Abstract
The LC4 is an operating system developed as a final project Computer Systems Engineering at the University of Illinois. The design process spanned approximately eight weeks where, as a group of four, we wrote necessary code to initialize the processor (Interrupt Descriptor Table, Global Descriptor Table, devices, and paging), wrote device drivers (terminal, file system, and real time clock), implemented system calls and tasks, and finally implemented round-robin scheduling. project pushed us to collaborate and perform code reviews together, and experience a similar workload to the real world where we will have to parse dense documentation, debug code together, and use best practices. The course doesn’t allow us to provide direct access to code to others for academic integrity reasons, but demos and videos are provided in following sections.
Demo & Project Links
The following images link to the ECE 391 course page & final demo video.
Tasks of Project I Owned
Rather than discussing the inner-workings of every module in the LC4, I’ll go through an overview of the portions of the project I took ownership of. This primarily consisted of memory related modules like paging, video mapping, & file system protocols.
Paging
Paging is one form of virtualization in operating systems, and makes it seem like there is more memory available to the user than there really is. Paging structures come in the form of directories and tables which convert a virtual address provided by the user to a physical address on RAM. In modern operating systems, page directories and tables are dynamically allocated and destroyed as memory is used up by users and programs. In this project, we were told there will be a maximum of six programs running at any time, so I made the design choice to statically allocate memory to necessary paging structures at boot time. As programs get switched out by the scheduler, the CR3 register points to the respective page directory of the running program.
Video Mapping
One of the system calls that we needed to make available to the user was a video mapping function, which would allow the user to draw directly to the terminal screen. This is different from printing text to the screen with the terminal driver because programs should be able to draw to any place on the terminal.
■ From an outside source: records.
According to r²SCAN, ScIn2GaN4 (scandium indium gallium nitride) [C2/m, monoclinic] has a lowest optical phonon at the zone centre (negative if imaginary) of 90.78 cm⁻¹, a mean electronic relative permittivity of 8.619 and a long-wavelength refractive index (mean over directions) of 2.936.
At the r²SCAN level, Mg2Hg4Se5S [Cm, monoclinic] (biaxial ε_∥ = +0.75%, (100) plane) shows a lowest optical phonon at the zone centre (negative if imaginary) of 22.44 cm⁻¹.
According to GGA-PBEsol, KErS2 (potassium erbium sulfide) [R-3m, rhombohedral] (remark: not the ground state) has a lowest optical phonon at the zone centre (negative if imaginary) of 99.82 cm⁻¹.
According to r²SCAN, ScGaN2 (scandium gallium nitride) [Cm, monoclinic] (uniaxial [010] strain of +1%) has a lowest optical phonon at the zone centre (negative if imaginary) of 135.7 cm⁻¹.
According to GGA-PBEsol, LiCuGa2O4 (lithium copper gallium oxide) [P-6m2, hexagonal] has a lowest optical phonon at the zone centre (negative if imaginary) of -207.8 cm⁻¹.
At the r²SCAN level, SrB2PtO6 [R-3, rhombohedral] (biaxial ε_∥ = +3%, (11-20) plane) shows a lowest optical phonon at the zone centre (negative if imaginary) of 103.8 cm⁻¹, a mean electronic relative permittivity of 4.125 and a long-wavelength refractive index (mean over directions) of 2.031.
At the HSE level, Zn2Cd3SSe4 [Imm2] (+1.5% biaxial strain in the (001) plane) shows a lowest optical phonon at the zone centre (negative if imaginary) of 41.71 cm⁻¹.
At the HSE level, NiAs-type AlAs [P63/mmc] (-1.2% biaxial strain in the (0001) plane) shows a lowest optical phonon at the zone centre (negative if imaginary) of 164.6 cm⁻¹.
According to SevenNet-0 (machine-learned potential), MgY2O4 (magnesium yttrium oxide) [Cmce, orthorhombic] has a lowest optical phonon at the zone centre (negative if imaginary) of -140.6 cm⁻¹.
According to r²SCAN, ZnPb2Se3 (zinc lead selenide) [P-3m1, trigonal] has a lowest optical phonon at the zone centre (negative if imaginary) of -41.24 cm⁻¹.
At the r²SCAN level, ZrNbP (zirconium niobium phosphide) [I4/mmm, tetragonal] shows a lowest optical phonon at the zone centre (negative if imaginary) of 132.7 cm⁻¹.
According to GGA-PBEsol, aluminum vanadate [F-43m, cubic] has a lowest optical phonon at the zone centre (negative if imaginary) of 25.88 cm⁻¹.
According to GGA-PBEsol, CaCd2Sb2 [P-3m1] has a lowest optical phonon at the zone centre (negative if imaginary) of 45.66 cm⁻¹.
At the HISS level, CsHgBiF6 [P312] shows a lowest optical phonon at the zone centre (negative if imaginary) of -35.70 cm⁻¹.
At the vdW-DF-C09 level, NbRuIrCo intermetallic [Pmmm, orthorhombic] (biaxial ε_∥ = +1.6%, (001) plane) shows a lowest optical phonon at the zone centre (negative if imaginary) of 139.0 cm⁻¹.
According to r²SCAN, SrMgSF2 [P4mm, tetragonal] has a lowest optical phonon at the zone centre (negative if imaginary) of 138.0 cm⁻¹, a mean lattice thermal conductivity at 300 K of 7.929 W/(m K), a lattice thermal conductivity across the c axis at 300 K of 8.538 W/(m K), a lattice thermal conductivity along the c axis at 300 K of 6.711 W/(m K) and a mean lattice thermal conductivity at 300 K with a single isotope of each element of 7.979 W/(m K).
At the SOGGA level, strontium hexafluorotitanate [R-3m, rhombohedral] (biaxially strained by -2.25% in the (0001) plane, cell otherwise fixed) shows a lowest optical phonon at the zone centre (negative if imaginary) of -73.54 cm⁻¹, a mean electronic relative permittivity of 2.754, a long-wavelength refractive index (mean over directions) of 1.660 and a birefringence (extraordinary less ordinary index) of 0.043.
According to LDA, LaPdSb (lanthanum palladium antimonide) [F-43m, cubic] has a lowest optical phonon at the zone centre (negative if imaginary) of 117.3 cm⁻¹.
According to HSE12s, CaZnP (calcium zinc phosphide) [C2/m, monoclinic] has a lowest optical phonon at the zone centre (negative if imaginary) of 124.3 cm⁻¹.
At the GGA-PBEsol level, WRu3O8 (tungsten ruthenium oxide) [Immm, orthorhombic] shows a lowest optical phonon at the zone centre (negative if imaginary) of -222.6 cm⁻¹.
At the r²SCAN level, Ga2AlP2As [P-3m1, trigonal] (at 1.5 GPa) shows a lowest optical phonon at the zone centre (negative if imaginary) of 55.86 cm⁻¹.
According to GGA-PBEsol, strontium fluoride [Pnnm, orthorhombic] has a lowest optical phonon at the zone centre (negative if imaginary) of 41.54 cm⁻¹.
At the PET-OMat-S (machine-learned potential) level, GaAl6As7 [R3m] shows a lowest optical phonon at the zone centre (negative if imaginary) of 37.96 cm⁻¹, a mean lattice thermal conductivity at 300 K of 40.57 W/(m K), a lattice thermal conductivity across the c axis at 300 K of 44.96 W/(m K), a lattice thermal conductivity along the c axis at 300 K of 31.79 W/(m K) and a mean lattice thermal conductivity at 300 K with a single isotope of each element of 40.78 W/(m K).
At the r²SCAN level, SrCd2PtPb intermetallic [I4mm, tetragonal] shows a lowest optical phonon at the zone centre (negative if imaginary) of 44.98 cm⁻¹.
At the r²SCAN level, LiAlI4 [I-4] (-1.5% biaxial strain in the (100) plane, other dimensions held) shows a lowest optical phonon at the zone centre (negative if imaginary) of 32.61 cm⁻¹.
According to HSEsol, tantalum monoboride [Cmcm, orthorhombic] (biaxial ε_∥ = -0.8%, (001) plane) has a lowest optical phonon at the zone centre (negative if imaginary) of 174.2 cm⁻¹.
According to r²SCAN, SrO3 (strontium oxide) [Aea2, orthorhombic] has a lowest optical phonon at the zone centre (negative if imaginary) of 62.28 cm⁻¹.
According to GGA-PBEsol, InGa2Ge (indium gallium germanide) [R-3m, rhombohedral] has a lowest optical phonon at the zone centre (negative if imaginary) of 11.14 cm⁻¹.
At the HSE level, La2Ge2Se [R-3m, rhombohedral] shows a lowest optical phonon at the zone centre (negative if imaginary) of 88.07 cm⁻¹.
According to PET-OMAD-S (machine-learned potential), Sc3ZnS (scandium zinc sulfide) [Pm-3m, cubic] has a lowest optical phonon at the zone centre (negative if imaginary) of 57.81 cm⁻¹.
At the LDA level, bismuth selenobromide [P21/m, monoclinic] shows a lowest optical phonon at the zone centre (negative if imaginary) of 29.06 cm⁻¹.
According to HSE, ottemannite (tin sesquisulfide) [Pnma, orthorhombic] (uniaxial [010] strain of +1%) has a lowest optical phonon at the zone centre (negative if imaginary) of 23.04 cm⁻¹.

This required keeping track of the state of the page directories when switching between programs, and remapping the physical address that the user receives when running a vidmap program. Above is a GIF of the fish program running on one of the three terminals, which uses video mapping.
File System
The provided file system stored consists of blocks of an initial boot block with details of the counts of the number of directory entries and similar details, inodes with contents holding file size and pointer data for each file in the system, and data blocks with actual data for each file. In this project, we had to implement read only parsing functionality for the file system. This was done by developing dentry, boot_block, & inode data types, and writing file system initialization, dentry searching, data extraction functions. Another functionality that had to be added was to load new programs and switch the page directory pointers as the scheduler switched from one task to another.